:: The problem ::
Pick out the lines below that contain the string "states" and copy them all.

:: Material to process ::
BEGIN
Crystal record: TaCr5N6 (C2/m)

This crystal was built from TaMo5N6 (C2/m; itself made from MoN by substitution) by replacing Mo by Cr.

The geometry is from LDA (VASP, 520 eV cutoff) under symmetry constraints. Values from the machine-learned potential MACE-MPA-0 follow a separate relaxation.

Computing times, on virtual CPUs of a shared server
Method | k-points | One run
LDA (VASP) | 10×5×10 | 3.2 min on 4 CPUs
MACE-MPA-0 | n/a | 1.5 s on 1 CPU
One run is the wall time to compute the 12-atom cell from scratch, at fixed geometry with those k-points, plus any analysis of its bands, orbitals and charges, which differs between methods.

A machine-learned potential finds that this structure, once disturbed, distorts and gains at least 6 meV per atom. The density of states is a broadened average over interpolated bands, and can be 20% or more from the value at the Fermi level itself. The properties listed below are for a state with no moment on Cr.

Property | LDA | MACE-MPA-0
Formation energy (eV/atom) | −0.975 | −0.564
Volume per atom (Å³) | 8.22 | 8.76
Bulk modulus (GPa) | n/a | 254
Density of states within 0.4 eV of E_F (states/eV per atom) | 0.63 | n/a

It has no band gap in LDA, and the states at the Fermi level are mainly Cr d.

At 0 K, MACE-MPA-0 finds no imaginary vibration in a supercell of 48 atoms.

The crystal is monoclinic (C2/m). Its primitive cell in extended XYZ format, in Å:
12
Lattice="0.5128 -2.6592 0 0.0075 0.0014 -5.1904 6.6306 2.6576 -0.0073" pbc="T T T"
N 6.072 1.171 -3.809
N 5.559 -0.307 -1.362
N 4.091 -0.59 -3.907
N 3.06 0.59 -1.29
N 1.592 0.307 -3.835
N 1.079 -1.171 -1.388
Cr 0.004 0.001 -2.595
Cr 4.517 0.871 -5.183
Cr 4.531 0.874 -2.593
Cr 2.633 -0.871 -0.015
Cr 2.62 -0.874 -2.605
Ta 0 0 0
END
:: Solved problem ::
A machine-learned potential finds that this structure, once disturbed, distorts and gains at least 6 meV per atom. The density of states is a broadened average over interpolated bands, and can be 20% or more from the value at the Fermi level itself. The properties listed below are for a state with no moment on Cr.
Density of states within 0.4 eV of E_F (states/eV per atom) | 0.63 | n/a
It has no band gap in LDA, and the states at the Fermi level are mainly Cr d.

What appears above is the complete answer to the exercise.